**Supplied passage:**
"""
RE: illegal UTF-8 sequences and mbtowc()

From: Marco.Cimarosti@icl.com
Date: Tue Nov 02 1999 - 10:52:51 EST


If I understand it, Markus' idea of using a surrogate pair is great! The egg
of Columbus, IMHO.

There is no way that an UTF-8 decoder could generate a surrogate pair from a
legal sequence representing a value in range U+0000 to U+00FF, so it is a
good indicator of an error as anyting else (U+FFFF, U+0080, etc.).

Yet, when you encode the surrogate pair back to UTF-8 it is converted to the
same single offending byte, thus preserving the original byte sequence --
whether or not it was good UTF-8.

This allows things that, theoretically, should not be allowed but are
practically needed in everyday life: such as loading (by mistake) a
non-UTF-8 text file in a program expecting UTF-8, and saving it back without
currupting the original content.

Regards.
"""
**Exercise requirements:** According to the message about illegal UTF-8 sequences and mbtowc(), what is the surrogate pair converted to when it is encoded back to UTF-8?

**Information provided:**
"""
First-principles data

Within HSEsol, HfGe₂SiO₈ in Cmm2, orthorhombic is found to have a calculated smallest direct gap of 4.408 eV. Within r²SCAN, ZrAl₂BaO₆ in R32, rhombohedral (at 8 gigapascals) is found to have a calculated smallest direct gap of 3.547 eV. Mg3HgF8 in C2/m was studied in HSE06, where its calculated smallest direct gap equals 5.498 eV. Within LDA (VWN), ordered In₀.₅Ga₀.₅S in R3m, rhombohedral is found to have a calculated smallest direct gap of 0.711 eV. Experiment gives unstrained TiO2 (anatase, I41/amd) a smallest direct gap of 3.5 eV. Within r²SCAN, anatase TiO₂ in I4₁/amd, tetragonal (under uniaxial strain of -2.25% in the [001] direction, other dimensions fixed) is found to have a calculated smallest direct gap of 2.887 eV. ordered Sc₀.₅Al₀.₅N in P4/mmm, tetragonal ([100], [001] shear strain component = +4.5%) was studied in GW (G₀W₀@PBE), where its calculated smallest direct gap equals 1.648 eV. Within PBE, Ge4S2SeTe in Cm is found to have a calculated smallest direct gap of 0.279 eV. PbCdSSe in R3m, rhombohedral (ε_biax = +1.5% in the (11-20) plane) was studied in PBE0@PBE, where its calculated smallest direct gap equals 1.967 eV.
"""
"""
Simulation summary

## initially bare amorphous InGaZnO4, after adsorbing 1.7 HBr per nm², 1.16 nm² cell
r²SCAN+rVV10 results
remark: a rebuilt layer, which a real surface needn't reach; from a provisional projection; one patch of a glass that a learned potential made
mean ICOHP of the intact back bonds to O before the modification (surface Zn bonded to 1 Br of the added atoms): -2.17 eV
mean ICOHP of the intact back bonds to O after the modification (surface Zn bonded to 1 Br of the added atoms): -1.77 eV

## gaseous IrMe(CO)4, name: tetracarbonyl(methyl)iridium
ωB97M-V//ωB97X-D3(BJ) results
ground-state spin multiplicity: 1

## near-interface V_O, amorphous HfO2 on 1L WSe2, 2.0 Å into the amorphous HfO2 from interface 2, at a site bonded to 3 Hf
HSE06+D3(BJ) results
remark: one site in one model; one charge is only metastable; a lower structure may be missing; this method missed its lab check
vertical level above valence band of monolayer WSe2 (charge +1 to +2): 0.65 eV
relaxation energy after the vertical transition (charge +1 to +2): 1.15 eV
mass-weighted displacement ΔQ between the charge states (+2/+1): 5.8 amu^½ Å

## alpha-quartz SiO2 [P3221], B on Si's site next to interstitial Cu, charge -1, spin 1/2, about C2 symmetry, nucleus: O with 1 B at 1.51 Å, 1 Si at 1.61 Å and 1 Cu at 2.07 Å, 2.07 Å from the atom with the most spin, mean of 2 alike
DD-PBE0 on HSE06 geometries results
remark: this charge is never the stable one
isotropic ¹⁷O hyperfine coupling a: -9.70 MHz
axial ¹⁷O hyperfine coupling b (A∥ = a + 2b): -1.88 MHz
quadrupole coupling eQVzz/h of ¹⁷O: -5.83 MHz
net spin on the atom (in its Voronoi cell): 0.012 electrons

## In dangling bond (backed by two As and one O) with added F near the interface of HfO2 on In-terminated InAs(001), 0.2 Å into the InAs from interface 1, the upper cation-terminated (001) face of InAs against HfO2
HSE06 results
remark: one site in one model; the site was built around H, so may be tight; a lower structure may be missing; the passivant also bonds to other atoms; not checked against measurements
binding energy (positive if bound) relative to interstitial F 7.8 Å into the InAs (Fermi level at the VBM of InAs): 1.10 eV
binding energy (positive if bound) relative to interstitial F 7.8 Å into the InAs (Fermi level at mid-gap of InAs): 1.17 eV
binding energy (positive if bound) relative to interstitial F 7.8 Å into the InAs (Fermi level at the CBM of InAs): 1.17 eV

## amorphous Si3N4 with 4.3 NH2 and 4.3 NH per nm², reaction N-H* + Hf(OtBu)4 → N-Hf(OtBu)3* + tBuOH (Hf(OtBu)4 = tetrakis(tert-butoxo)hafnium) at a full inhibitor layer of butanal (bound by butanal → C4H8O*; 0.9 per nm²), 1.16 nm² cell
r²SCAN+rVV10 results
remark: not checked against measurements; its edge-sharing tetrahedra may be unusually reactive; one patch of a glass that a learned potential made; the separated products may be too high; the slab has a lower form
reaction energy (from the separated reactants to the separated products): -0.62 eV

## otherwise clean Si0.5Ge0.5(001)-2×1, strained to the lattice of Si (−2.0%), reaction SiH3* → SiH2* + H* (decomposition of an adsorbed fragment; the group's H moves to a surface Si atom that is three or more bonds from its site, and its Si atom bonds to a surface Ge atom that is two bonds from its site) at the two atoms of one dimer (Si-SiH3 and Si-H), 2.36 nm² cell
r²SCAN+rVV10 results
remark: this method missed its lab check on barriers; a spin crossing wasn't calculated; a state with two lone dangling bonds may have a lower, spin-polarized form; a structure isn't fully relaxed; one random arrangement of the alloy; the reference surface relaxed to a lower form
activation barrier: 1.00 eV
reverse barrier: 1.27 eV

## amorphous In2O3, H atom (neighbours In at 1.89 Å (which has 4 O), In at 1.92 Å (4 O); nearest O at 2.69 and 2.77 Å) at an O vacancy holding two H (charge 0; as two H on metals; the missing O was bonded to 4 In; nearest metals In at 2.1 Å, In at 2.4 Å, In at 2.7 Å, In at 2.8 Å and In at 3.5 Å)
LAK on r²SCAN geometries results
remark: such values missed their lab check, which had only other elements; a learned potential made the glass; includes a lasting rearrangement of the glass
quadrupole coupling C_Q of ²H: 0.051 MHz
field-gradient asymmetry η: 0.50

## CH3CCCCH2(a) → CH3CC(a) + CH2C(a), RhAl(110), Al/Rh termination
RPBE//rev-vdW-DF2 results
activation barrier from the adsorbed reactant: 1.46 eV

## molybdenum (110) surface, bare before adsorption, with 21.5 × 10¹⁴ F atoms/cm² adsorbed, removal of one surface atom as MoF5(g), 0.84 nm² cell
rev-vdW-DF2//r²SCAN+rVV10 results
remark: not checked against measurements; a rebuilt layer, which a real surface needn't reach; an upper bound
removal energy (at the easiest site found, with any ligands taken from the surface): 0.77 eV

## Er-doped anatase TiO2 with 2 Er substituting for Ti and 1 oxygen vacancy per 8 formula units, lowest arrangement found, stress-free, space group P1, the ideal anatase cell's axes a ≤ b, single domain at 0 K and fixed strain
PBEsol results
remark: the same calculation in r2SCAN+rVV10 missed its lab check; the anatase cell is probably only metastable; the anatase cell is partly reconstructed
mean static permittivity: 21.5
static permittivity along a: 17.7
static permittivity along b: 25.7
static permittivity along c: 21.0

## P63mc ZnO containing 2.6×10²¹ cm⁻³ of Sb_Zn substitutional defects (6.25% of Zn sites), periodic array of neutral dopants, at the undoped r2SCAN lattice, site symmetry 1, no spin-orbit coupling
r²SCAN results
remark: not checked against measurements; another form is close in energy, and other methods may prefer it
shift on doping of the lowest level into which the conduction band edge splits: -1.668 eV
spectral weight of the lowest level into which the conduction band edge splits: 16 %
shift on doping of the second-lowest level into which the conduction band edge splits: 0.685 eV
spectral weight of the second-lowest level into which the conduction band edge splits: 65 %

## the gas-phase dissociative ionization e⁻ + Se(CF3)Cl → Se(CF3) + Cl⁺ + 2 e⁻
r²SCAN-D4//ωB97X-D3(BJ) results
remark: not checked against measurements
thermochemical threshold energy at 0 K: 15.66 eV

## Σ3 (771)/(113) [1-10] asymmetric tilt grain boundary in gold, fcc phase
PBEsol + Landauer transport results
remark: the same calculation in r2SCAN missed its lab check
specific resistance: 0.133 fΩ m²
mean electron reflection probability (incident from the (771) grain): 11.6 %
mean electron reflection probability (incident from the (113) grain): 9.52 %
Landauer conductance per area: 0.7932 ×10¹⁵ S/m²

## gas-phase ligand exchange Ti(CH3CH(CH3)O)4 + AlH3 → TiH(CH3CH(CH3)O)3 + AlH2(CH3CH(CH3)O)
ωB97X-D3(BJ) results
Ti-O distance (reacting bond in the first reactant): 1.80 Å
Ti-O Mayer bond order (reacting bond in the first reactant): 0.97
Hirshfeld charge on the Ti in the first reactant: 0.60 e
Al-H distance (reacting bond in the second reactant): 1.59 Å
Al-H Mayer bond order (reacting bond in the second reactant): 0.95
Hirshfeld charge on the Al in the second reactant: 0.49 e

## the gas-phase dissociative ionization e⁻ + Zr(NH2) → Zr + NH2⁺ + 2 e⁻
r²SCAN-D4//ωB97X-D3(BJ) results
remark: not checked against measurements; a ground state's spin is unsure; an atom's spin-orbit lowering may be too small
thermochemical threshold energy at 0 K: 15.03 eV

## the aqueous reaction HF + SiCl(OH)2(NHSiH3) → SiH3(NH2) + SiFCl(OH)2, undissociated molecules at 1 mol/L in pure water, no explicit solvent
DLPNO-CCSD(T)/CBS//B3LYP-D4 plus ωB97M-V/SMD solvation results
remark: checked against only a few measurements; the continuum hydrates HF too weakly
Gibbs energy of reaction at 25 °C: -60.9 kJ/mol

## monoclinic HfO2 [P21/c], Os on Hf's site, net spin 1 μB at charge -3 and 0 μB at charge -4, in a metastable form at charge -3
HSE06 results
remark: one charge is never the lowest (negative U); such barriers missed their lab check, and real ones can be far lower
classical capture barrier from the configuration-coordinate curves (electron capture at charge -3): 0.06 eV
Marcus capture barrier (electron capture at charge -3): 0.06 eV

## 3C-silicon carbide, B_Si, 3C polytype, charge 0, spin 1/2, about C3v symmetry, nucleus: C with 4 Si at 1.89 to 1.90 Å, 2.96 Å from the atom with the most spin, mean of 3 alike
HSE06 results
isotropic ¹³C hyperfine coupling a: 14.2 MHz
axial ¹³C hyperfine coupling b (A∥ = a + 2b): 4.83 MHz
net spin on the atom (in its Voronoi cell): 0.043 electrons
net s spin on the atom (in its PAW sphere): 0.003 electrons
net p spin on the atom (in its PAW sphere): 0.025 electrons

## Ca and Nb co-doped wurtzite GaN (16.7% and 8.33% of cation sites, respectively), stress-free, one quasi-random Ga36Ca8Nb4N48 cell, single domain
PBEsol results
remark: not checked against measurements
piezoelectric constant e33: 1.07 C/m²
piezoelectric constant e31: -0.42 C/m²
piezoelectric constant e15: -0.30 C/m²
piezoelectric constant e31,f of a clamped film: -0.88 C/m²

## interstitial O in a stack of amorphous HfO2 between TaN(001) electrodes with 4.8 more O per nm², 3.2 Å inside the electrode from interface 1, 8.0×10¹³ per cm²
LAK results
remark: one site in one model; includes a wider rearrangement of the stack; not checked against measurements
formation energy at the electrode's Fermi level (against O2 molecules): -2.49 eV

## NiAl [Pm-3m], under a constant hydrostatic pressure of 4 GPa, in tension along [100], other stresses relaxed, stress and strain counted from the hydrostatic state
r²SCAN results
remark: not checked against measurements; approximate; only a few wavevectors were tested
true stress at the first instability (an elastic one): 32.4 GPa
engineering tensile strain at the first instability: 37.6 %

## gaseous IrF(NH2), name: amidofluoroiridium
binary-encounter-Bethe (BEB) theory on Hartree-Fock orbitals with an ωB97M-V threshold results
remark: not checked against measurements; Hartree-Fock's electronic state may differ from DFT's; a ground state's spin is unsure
"""
**Answer space:** It is converted to the same single offending byte.